Is this the case? Are there more important things than winning? I don't know that there are. Of course, that is a qualified statement, namely that winning can be stated differently in a lot of different situations: winning in business may not be making the most money, etc. Nevertheless, I find it very difficult to buy into the belief that a loss with honor is better than a victory with dishonor. Winning and losing here does not refer to the short-term, as, in many ways and fields a dishonorable win can hurt you long-term. It is my opinion that the honorable, ethical way leads to long-term victory, but that's another digression.

Why would I believe in such a cutthroat belief, even backed by what you might call a "soft" undertone? It's because I am an unabashed capitalist. Quite frankly, the capitalist system rewards people who work smart and work hard. It is very brutal in its assignment of winners and losers, but it is ultimately the best system to adequately define the relative merit of each individual's contribution to the whole. And the only way for capitalism to work is to reward the winners and punish the losers.
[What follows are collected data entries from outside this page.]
Machine-learning estimates, not calculations

According to estimated HSE06, Sc on Zr's site next to interstitial F in ZrSiO4 (I41/amd) has a binding energy (positive if they attract) (Sc_Zr(-1) + F_i(+1) → Sc_Zr–F_i(0)) of 0.9 eV.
Estimates for ideal, clean interfaces

According to ML-estimated r²SCAN+rVV10, monoclinic aluminum niobate (001) on top of trigonal MgO<sub>2</sub>H<sub>2</sub>(0001) has a work of separation per unit area of 0.5 J/m².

Surrogate-model predictions

[ML-r2SCAN+rVV10] V(110) in contact with NaTaO3(010) (remark: this method failed a lab check: a work of adhesion's change between two substrates): work of separation (WoS) = 1.23 J/m^2
[ML-r2SCAN+rVV10] V3Ge(110) [Pm-3n]/Nb3S4(10-10) [P63/m]: work of interfacial separation = 3.24 J/m^2
[ML-r2SCAN+rVV10] CuAl(001) [C2/m]/Ir2P(100) [Fm-3m]: work of interfacial separation = 5.85 J/m^2
[ML-r2SCAN+rVV10] B13C2(01-12) [R-3m]/Na(111) [Im-3m]: work of interfacial separation = 1.85 J/m^2
[ML-r2SCAN+rVV10] Pt(111) [Fm-3m]/CuAl(10-1) [C2/m]: work of interfacial separation = 4.38 J/m^2
[ML-r2SCAN+rVV10] Ti5Se4(100) [I4/m]/Nb3Al2C(110) [P4132]: work of interfacial separation = 1.68 J/m^2
[ML-r2SCAN+rVV10] Ru(10-10) [P63/mmc]/Mo(100) [Im-3m]: work of interfacial separation = 5.64 J/m^2
[ML-r2SCAN+rVV10] ZnGeP2(110) [I-42d]/AlNbO4(110) [C2/m]: work of interfacial separation = 0.69 J/m^2
[ML-r2SCAN+rVV10] LiPd(10-10) [P-6m2]/Ta2Si(101) [I4/mcm]: work of interfacial separation = 3.77 J/m^2
[ML-r2SCAN+rVV10] La(111) in contact with Ti-terminated Ti2AlN(0001) (remark: this method has passed no lab check, and failed one on pairs that react): work of separation (WoS) = 2.9 J/m^2
[ML-r2SCAN+rVV10] BaPd(010) [Cmcm]/RuAl(100) [Pm-3m]: work of interfacial separation = 2.23 J/m^2
[ML-r2SCAN+rVV10] TaN(10-10) [P-6m2]/Pt2Si(101) [I4/mmm]: work of interfacial separation = 1.48 J/m^2
[ML-r2SCAN+rVV10] LiTl(100) [Pm-3m]/NdTe(100) [Fm-3m]: work of interfacial separation = 0.89 J/m^2
[ML-r2SCAN+rVV10] BiNbO4(010) [Pnna]/CaF2(111) [Fm-3m]: work of interfacial separation = 0.2 J/m^2
[ML-r2SCAN+rVV10] I4/mcm Ta5Ge3(110) on R-3m NaInS2(10-14) (remark: this method failed a lab check: work of separation): work of interfacial separation = 2 J/m^2
[ML-r2SCAN+rVV10] Pa-3 PdSb2(100) on P4/mmm TiAl(001): work of interfacial separation = 3.09 J/m^2
[ML-r2SCAN+rVV10] NiAs(10-11) [P63/mmc]/Cr(100) [Im-3m]: work of interfacial separation = 3.46 J/m^2
[ML-r2SCAN+rVV10] NiO(100) [Fm-3m]/Pb2O3(10-1) [P21/c]: work of interfacial separation = 1.11 J/m^2
[ML-r2SCAN+rVV10] Na2Se(110) [Fm-3m]/AlF3(10-14) [R-3c]: work of interfacial separation = 0.97 J/m^2
[ML-r2SCAN+rVV10] Cr3C2(001) [Pnma]/Hf3Al3C5(0001) [P63/mmc]: work of interfacial separation = 3.46 J/m^2
[ML-r2SCAN+rVV10] I41md TaP(001) on P-3m1 SrMg2Bi2(10-11) (remark: this method failed a lab check: work of separation): work of interfacial separation = 1.98 J/m^2
[ML-r2SCAN+rVV10] InP(110) [F-43m]/BaSnF6(11-20) [R-3]: work of interfacial separation = 0.29 J/m^2
[ML-r2SCAN+rVV10] Au(100) [Fm-3m]/In(001) [I4/mmm]: work of interfacial separation = 2.12 J/m^2
[ML-r2SCAN+rVV10] Pt(111) [Fm-3m]/RbO(011) [Immm] (remark: this method failed a lab check: work of separation): work of interfacial separation = 0.76 J/m^2
[ML-r2SCAN+rVV10] Al(001) in contact with Ti-terminated Ti5Si3(0001) (remark: this method has passed no lab check, and failed one on pairs that react): work of separation (WoS) = 3.05 J/m^2
[ML-r2SCAN+rVV10] PrCd(100) [Pm-3m]/Mo3Si(110) [Pm-3n]: work of interfacial separation = 3.44 J/m^2
[ML-r2SCAN+rVV10] Pnma FeB(210) on Fm-3m MgS(100) (remark: this method failed a lab check: work of separation): work of interfacial separation = 0.66 J/m^2
[ML-r2SCAN+rVV10] Cmcm NiB(010) on Fm-3m Ag(111): work of interfacial separation = 2.25 J/m^2
[ML-r2SCAN+rVV10] NbC(100) [Fm-3m]/Ti3AlN(100) [Pm-3m]: work of interfacial separation = 2.78 J/m^2
[ML-r2SCAN+rVV10] Ce(111) in contact with B-terminated ScB2(0001) (remark: this method has passed no lab check, and failed one on pairs that react): work of separation (WoS) = 5.7 J/m^2
[ML-r2SCAN+rVV10] TiGe2(010) [Fddd]/InF3(11-20) [R-3c] (remark: this method failed a lab check: work of separation): work of interfacial separation = 1.32 J/m^2
[ML-r2SCAN+rVV10] BN(0001) [P63/mmc]/RbLuO2(0001) [R-3m]: work of interfacial separation = 0.24 J/m^2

Machine-learning estimates, not calculations

Calculations on the YB4(100)/CuAu(110) interface with ML-estimated r2SCAN+rVV10 yield a work of separation of 2.68 J/m².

Estimated by a model fitted to DFT

Formula  Symmetry  System  Method  Remark  Result
monoclinic gallia  -  Cl(O)–Sr(Ga)  ML-predicted DFT-HSE06  shallow levels aren't counted  (+1/0) CTL above the VBM 0.6 eV
4H-carborundum  -  Mg(Si)–F(i)  ML-estimated DFT-HSE06  shallow levels aren't counted  (+1/0) CTL above the VBM 0.52 eV
bixbyite indium sesquioxide  Ia-3  Ag(In)–V(O)  surrogate DFT-HSE06  shallow levels aren't counted  (+1/0) CTL above the VBM 0.77 eV
alpha-quartz SiO2  P3221  Re on Si's site next to Zr on Si's site  ML-estimated DFT-HSE06  shallow levels aren't counted  (+2/+1) CTL above the VBM 1.75 eV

Estimates for ideal, clean interfaces

With surrogate r2SCAN+rVV10, we obtain for the MgAu (100) (Pm$\bar{3}$m)/MgTe$_2$ (100) (Pa$\bar{3}$) interface (remark: this method failed a lab check: work of separation) a work of separation (WoS) of 1.74 J m-2.

Calculations on the CrB (010) (Cmcm)/BaZnF$_4$ (110) (Cmc2$_1$) interface with surrogate r2SCAN+rVV10 (remark: this method failed a lab check: work of separation) yield a work of separation (WoS) of 1.34 J m-2.

Calculations on P63/mmc Mo2GaC(0001) on I-42d CuAlSe2(110) with surrogate r2SCAN+rVV10 (remark: this method failed a lab check: work of separation) yield a work of separation (WoS) of 2.54 J m-2.

With surrogate r2SCAN+rVV10, we obtain for Pbcn W2C(101) on P-6m2 MoP(10-11) a work of separation (WoS) of 4.15 J m-2.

Estimated by a model fitted to DFT

Formula	Theory	Remark	Result
CsICl2(01-12) [R-3m]/Ba2BiSbO6(0001) [R-3] junction	ML-estimated r2SCAN+rVV10	-	work per unit area to separate the interface into two free surfaces 0.32 J/m^2
Hf(0001) [P63/mmc]/HfTe2(0001) [P-3m1] junction	ML-estimated r2SCAN+rVV10	-	work per unit area to separate the interface into two free surfaces 1.56 J/m^2
Ca2Sn(001) [Pnma]/MgNb2O6(110) [Pbcn] junction	ML-estimated r2SCAN+rVV10	-	work per unit area to separate the interface into two free surfaces 1.92 J/m^2
MoB2(10-14) [R-3m]/La2O2Se(01-11) [P-3m1] junction	ML-estimated r2SCAN+rVV10	this method failed a lab check: work of separation	work per unit area to separate the interface into two free surfaces 1.32 J/m^2
Nb3Al2C(100) [P4132]/InBi(001) [P4/nmm] junction	ML-estimated r2SCAN+rVV10	-	work per unit area to separate the interface into two free surfaces 1.75 J/m^2
Pm-3m ScRh3(111) on Fdd2 PtF4(100)	ML-estimated r2SCAN+rVV10	this method failed a lab check: work of separation	work per unit area to separate the interface into two free surfaces 2.89 J/m^2
Pm-3m TiTc(110) on P4/mmm FePt(001)	ML-estimated r2SCAN+rVV10	-	work per unit area to separate the interface into two free surfaces 5.06 J/m^2
Ti3AlC2(0001) [P63/mmc]/Nb3Pt(100) [Pm-3n] junction	ML-estimated r2SCAN+rVV10	-	work per unit area to separate the interface into two free surfaces 4.64 J/m^2
YTaO4(−111) (M′-fergusonite type)–Au(111) interface	ML-estimated r2SCAN+rVV10	this method failed a lab check: a work of adhesion's change between two substrates	reversible work per unit area to separate the interface into two free surfaces 0.58 J/m^2
Ni3Si(110) [Pm-3m]/Pd2Si(10-10) [P-62m] junction	ML-estimated r2SCAN+rVV10	-	work per unit area to separate the interface into two free surfaces 4.16 J/m^2
NiTiO3(10-11) [R-3]/ZnO(10-10) [P63mc] junction	ML-estimated r2SCAN+rVV10	-	work per unit area to separate the interface into two free surfaces 1.53 J/m^2
WC(10-10) [P-6m2]/CaZrO3(010) [Pnma] junction	ML-estimated r2SCAN+rVV10	this method failed a lab check: work of separation	work per unit area to separate the interface into two free surfaces 1.42 J/m^2
ZrO2(100) [Pca21]/PbTi3O7(001) [P21/m] junction	ML-estimated r2SCAN+rVV10	-	work per unit area to separate the interface into two free surfaces 1.61 J/m^2
AgGaS2(101) [I-42d]/InGaO3(11-20) [P63/mmc] junction	ML-estimated r2SCAN+rVV10	-	work per unit area to separate the interface into two free surfaces 1.01 J/m^2
P63/mmc NbSe2(0001) on Cmcm HfTe5(010)	ML-estimated r2SCAN+rVV10	-	work per unit area to separate the interface into two free surfaces 0.23 J/m^2
I4/mcm CuAl2(101) on P42/mnm MnF2(110)	ML-estimated r2SCAN+rVV10	this method failed a lab check: work of separation	work per unit area to separate the interface into two free surfaces 0.95 J/m^2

Surrogate-model predictions

{"compound": "B1 MgO", "system": "complex of a Se-for-O substitution and a Ga-for-Mg substitution (SeO–GaMg)", "method": "estimated HSE06", "remark": "shallow levels aren't counted", "Ec − ε(3+/2+) [eV]": 6.23}
{"compound": "diamond cubic Si", "space_group": "Fd-3m", "system": "Ag on Si's site next to interstitial Na", "method": "estimated HSE06", "remark": "shallow levels aren't counted", "Ec − ε(0/−) [eV]": 0.37}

Machine-learning estimates, not calculations

Task: estimate the surrogate r²SCAN+rVV10 result for the tetragonal Pd4Se (001)/fcc Th (100) interface.
Answer: work of separation 4.68 J/m²

Task: estimate the surrogate r²SCAN+rVV10 result for P-6m2 TaN(10-10) on I4/mcm Ni2B(101).
Answer: work of separation 2.27 J/m²

Q: What does surrogate r²SCAN+rVV10 give for the monoclinic Ni3Sn4 (001)/tetragonal InGaAs2 (100) [zincblende (110)] interface (remark: this method failed a lab check: work of separation)?
A: The work of separation is 1.24 J/m².

Q: What does surrogate r²SCAN+rVV10 give for the orthorhombic perovskite-type SrSnO3 (001)–Au (001) interface (remark: this method failed a lab check: a work of adhesion's change between two substrates)?
A: The work of separation is 1.24 J/m².

Q: What does surrogate r²SCAN+rVV10 give for the C (0001) (graphite type)–Ta (110) interface (remark: this method failed its lab check)?
A: The work of separation is 1.18 J/m².

Task: estimate the surrogate r²SCAN+rVV10 result for the marcasite-type CuSe2 (101)/orthorhombic GeS (100) interface (remark: this method failed a lab check: work of separation).
Answer: work of separation 0.34 J/m²

Q: What does surrogate r²SCAN+rVV10 give for the monoclinic TaSb2 (001)/trigonal AgScSe2 (10-12) interface (remark: this method failed a lab check: work of separation)?
A: The work of separation is 1.49 J/m².

Q: What does surrogate r²SCAN+rVV10 give for Fm-3m Cu(100) on Pnma Ni2Ge(100)?
A: The work of separation is 2.84 J/m².

Task: estimate the surrogate r²SCAN+rVV10 result for the body-centered tetragonal In (110)/orthorhombic ScAlN2 (010) [wurtzite (10-10)] interface (remark: this method failed a lab check: work of separation).
Answer: work of separation 1.38 J/m²

Q: What does surrogate r²SCAN+rVV10 give for the tetragonal Zr3Si (110)/tetragonal SnO (001) interface (remark: this method failed a lab check: work of separation)?
A: The work of separation is 2.14 J/m².

Task: estimate the surrogate r²SCAN+rVV10 result for the hexagonal WC (10-10)/hexagonal Li3As (10-11) interface (remark: this method failed a lab check: work of separation).
Answer: work of separation 1.45 J/m²

Task: estimate the surrogate r²SCAN+rVV10 result for the hexagonal Mg (0001)/cubic TmAu (111) interface.
Answer: work of separation 1.77 J/m²

Task: estimate the surrogate r²SCAN+rVV10 result for the hexagonal Ti2AlC (0001)/cubic CsBr (110) interface (remark: this method failed a lab check: work of separation).
Answer: work of separation 0.55 J/m²

Task: estimate the surrogate r²SCAN+rVV10 result for the fcc Ag (111)/γ′-Cu3Al (001) interface.
Answer: work of separation 2.39 J/m²

Q: What does surrogate r²SCAN+rVV10 give for Fm-3m Ir(110) on Fd-3m NdPt2(110)?
A: The work of separation is 4.7 J/m².

Q: What does surrogate r²SCAN+rVV10 give for the orthorhombic FeAl6 (001)/tetragonal Mo5Si3 (110) interface?
A: The work of separation is 3.65 J/m².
Machine-learning estimates, not calculations

tetragonal Ba$_3$SiO$_5$(001)/SiO$_2$(001) [P4$_1$2$_1$2] was studied in estimated r²SCAN+rVV10, where its work per unit area to separate the interface into two free surfaces equals 2.8 J m-2. rhombohedral PdCoO$_2$(0001)/ilmenite-type CaSnO$_3$(01$\bar{1}$2) was studied in estimated r²SCAN+rVV10 (remark: this method failed a lab check: work of separation), where its work per unit area to separate the interface into two free surfaces equals 2.19 J m-2. I4/mmm WSi2(101) on R-3m NaTmS2(10-14) was studied in estimated r²SCAN+rVV10 (remark: this method failed a lab check: work of separation), where its work per unit area to separate the interface into two free surfaces equals 0.95 J m-2. Within estimated r²SCAN+rVV10, hexagonal La(0001)/cubic BeSe(110) (remark: this method failed a lab check: work of separation) is found to have a work per unit area to separate the interface into two free surfaces of 1.29 J m-2. Within estimated r²SCAN+rVV10, a film of Sb(0001) on LaInO$_3$(100) (remark: this method failed a lab check: a work of adhesion's change between two substrates) is found to have a reversible work per unit area to separate the interface into two free surfaces of 0.53 J m-2. Within estimated r²SCAN+rVV10, cubic Li$_2$Te(110)/rhombohedral CaPtF$_6$(01$\bar{1}$2) is found to have a work per unit area to separate the interface into two free surfaces of 0.74 J m-2. orthorhombic Cu$_3$AsS$_4$(010)/zircon-type ThSiO$_4$(100) was studied in estimated r²SCAN+rVV10, where its work per unit area to separate the interface into two free surfaces equals 0.89 J m-2. cubic Pd$_3$Sn(100)/cubic SrMg(110) was studied in estimated r²SCAN+rVV10, where its work per unit area to separate the interface into two free surfaces equals 2.83 J m-2. C2/c Ta2O5(100) on R-3m RbErS2(10-14) was studied in estimated r²SCAN+rVV10, where its work per unit area to separate the interface into two free surfaces equals 0.7 J m-2. Within estimated r²SCAN+rVV10, Fe2P-type Pd$_2$Si(0001)/cubic RhSi(111) is found to have a work per unit area to separate the interface into two free surfaces of 4.06 J m-2. Within estimated r²SCAN+rVV10, C2/m BaBiO3(10-1) on Pnma LaYO3(001) is found to have a work per unit area to separate the interface into two free surfaces of 2.13 J m-2. face-centered cubic Pd(100)/A15 W(100) was studied in estimated r²SCAN+rVV10, where its work per unit area to separate the interface into two free surfaces equals 5.26 J m-2. Within estimated r²SCAN+rVV10, P63/mmc Ti(10-11) on P6322 Ni3N(0001) is found to have a work per unit area to separate the interface into two free surfaces of 6.8 J m-2. Within estimated r²SCAN+rVV10, cubic ScAs(100)/cubic LaMg(100) is found to have a work per unit area to separate the interface into two free surfaces of 1.63 J m-2. cubic GaN(111)A/rhombohedral ScCl$_3$(0001) was studied in estimated r²SCAN+rVV10, where its work per unit area to separate the interface into two free surfaces equals 1.37 J m-2. a film of Pd(001) on baddeleyite-structured HfO$_2$(001) was studied in estimated r²SCAN+rVV10 (remark: this method failed a lab check: a work of adhesion's change between two substrates), where its reversible work per unit area to separate the interface into two free surfaces equals 1.45 J m-2.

Surrogate-model predictions

We ran ML-predicted r2SCAN+rVV10 on cubic CuBr (100) deposited on cubic AlP (110) and found that its work of separation is 1.05 J/m². When cubic TaN (100) deposited on rock-salt PaAs (100) is calculated with ML-predicted r2SCAN+rVV10, the work of separation is 1.83 J/m². When C15 ZrW₂ (111) deposited on half-Heusler YPtSb (110) is calculated with ML-predicted r2SCAN+rVV10 (remark: this method failed a lab check: work of separation), the work of separation is 3.1 J/m². When P63mc AlN(11-20) on Fm-3m K2Pt(110) is calculated with ML-predicted r2SCAN+rVV10, the work of separation is 0.82 J/m². We ran ML-predicted r2SCAN+rVV10 on δ-Ni₂Si (001) deposited on trigonal TiSe₂ (0001) and found that its work of separation is 1.13 J/m². We ran ML-predicted r2SCAN+rVV10 on hexagonal La (0001) deposited on hexagonal Ru (10-11) and found that its work of separation is 3.91 J/m². When CoAl (110) on C-terminated W₂C (110) (ζ-Fe2N structure) is calculated with ML-predicted r2SCAN+rVV10 (remark: this method has passed no lab check, and failed one on pairs that react), the work of separation is 3.23 J/m². We ran ML-predicted r2SCAN+rVV10 on cubic LaCd (100) deposited on rhombohedral KYS₂ (10-14) (remark: this method failed a lab check: work of separation) and found that its work of separation is 0.86 J/m². We ran ML-predicted r2SCAN+rVV10 on hexagonal La (0001) deposited on rhombohedral Bi₂Te₂Se (0001) (remark: this method failed a lab check: work of separation) and found that its work of separation is 1.82 J/m². We ran ML-predicted r2SCAN+rVV10 on fcc Al (111) deposited on cubic BAs (100) (remark: this method failed a lab check: work of separation) and found that its work of separation is 1.71 J/m². When P4/mmm CoPt(001) on Pna21 MgSiN2(100) is calculated with ML-predicted r2SCAN+rVV10 (remark: this method failed a lab check: work of separation), the work of separation is 2.65 J/m². We ran ML-predicted r2SCAN+rVV10 on orthorhombic PtSi (100) deposited on fcc Co (100) and found that its work of separation is 3.55 J/m². We ran ML-predicted r2SCAN+rVV10 on cubic ZnSe (100) deposited on orthorhombic BiInO₃ (110) and found that its work of separation is 0.84 J/m². When hexagonal Re (10-10) deposited on hexagonal NbN (10-11) is calculated with ML-predicted r2SCAN+rVV10, the work of separation is 4.62 J/m². When P-3m1 Ag2F(01-11) on Pbcn Mo2C(111) is calculated with ML-predicted r2SCAN+rVV10, the work of separation is 2.8 J/m². We ran ML-predicted r2SCAN+rVV10 on rhombohedral Ti₅Al₂C₃ (0001) deposited on cubic BaNbO₃ (100) and found that its work of separation is 2.69 J/m². When I4/mcm Hf2Si(001) on Fd-3m ZrW2(111) is calculated with ML-predicted r2SCAN+rVV10, the work of separation is 4.72 J/m². We ran ML-predicted r2SCAN+rVV10 on rhombohedral PdCoO₂ (01-15) deposited on rhombohedral KYS₂ (0001) (remark: this method failed a lab check: work of separation) and found that its work of separation is 0.76 J/m². When orthorhombic IrSi (101) deposited on pyrite-type CuS₂ (100) is calculated with ML-predicted r2SCAN+rVV10, the work of separation is 1.34 J/m². We ran ML-predicted r2SCAN+rVV10 on cubic YSe (100) deposited on tetragonal Rb₂CaH₄ (001) (remark: this method failed a lab check: work of separation) and found that its work of separation is 0.31 J/m². We ran ML-predicted r2SCAN+rVV10 on hexagonal Ti (0001) deposited on tetragonal MnIr (112) and found that its work of separation is 5.1 J/m². When tetragonal SnO₂ (100) deposited on β-TeO₃ (01-12) is calculated with ML-predicted r2SCAN+rVV10, the work of separation is 1.66 J/m². When Pnma PtSi(100) on P21/c Ca3WO6(001) is calculated with ML-predicted r2SCAN+rVV10 (remark: this method failed a lab check: work of separation), the work of separation is 2.1 J/m². When Fd-3m MgCu2(111) on Cmcm TaB(001) is calculated with ML-predicted r2SCAN+rVV10, the work of separation is 3.86 J/m².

Estimated by a model fitted to DFT

formula  case  functional  remark  -1/-2 level below the conduction band minimum [eV]
monoclinic ZrO2  complex of Cu in place of one Zr atom and Lu in place of one Zr atom  surrogate HSE06  shallow levels aren't counted  3.79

Machine-learning estimates, not calculations

monoclinic HfO2 (space group P21/c), complex of the Fe interstitial and an interstitial C atom at nearest-neighbour separation / surrogate HSE06 / binding energy (positive if they attract) (C_i(+4) + Fe_i(+1) → C_i–Fe_i(+5)): -0.72 eV
sphalerite ZnTe, Mg at a site normally held by Zn adjacent to the Te vacancy / ML-HSE06 / pair binding energy at total charge +2: 0.15 eV
monoclinic Ga2O3, Si_O substitutional defect in the first coordination shell of In at a site normally held by Ga / surrogate HSE06 / binding energy (positive if they attract) (In_Ga(0) + Si_O(0) → In_Ga–Si_O(0)): -0.02 eV
silicon, complex of silver replacing a silicon atom and silver replacing a silicon atom / surrogate HSE06 / charge-conserving binding energy for Ag_Si(-1) + Ag_Si(0) → Ag_Si–Ag_Si(-1): 1.82 eV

So there's the macroscopic ethos. On the personal level then, it is thus the responsibility of us as individuals to pursue winning. It is the responsibility of the government to keep the losers in the capitalist race from suffering too badly, but this must be done without deterring the winners from making society better. Those are the two things that social anarchists have never been able to appropriately answer (usually they slide around the question). Society does not advance, morally, ethically, technologically, economically, or in any other legitimate form of human measure by actively punishing the winners for winning and rewarding the losers for losing. It's the old point that communism equalizes society by bringing the top down, not the bottom up. I believe that capitalism is the best system for bringing the bottom up, but I don't have the time tonight to explore that in the depth it requires. You have to reward those who improve/provide a useful good to society, even stupid, mundane things that we consider bland, like insurance ;-) The second point is that people aren't altruistic, by and large. This ties into the above point. If all people wanted was for the society to get better, then we wouldn't need to reward achievers. But this is obviously not the case. Again, capitalism is the best way to do this. The market is brutally effective, both at rewarding risk-takers and innovators, and at valuing the relative contributrion of each task to society.

If you've ever won anything, you know the feeling of elation that it gives you. That, most of all is why we must strive for victory, because it makes us feel good about ourselves. So, as Vince Lombardi says, Winning Really Is the Only Thing.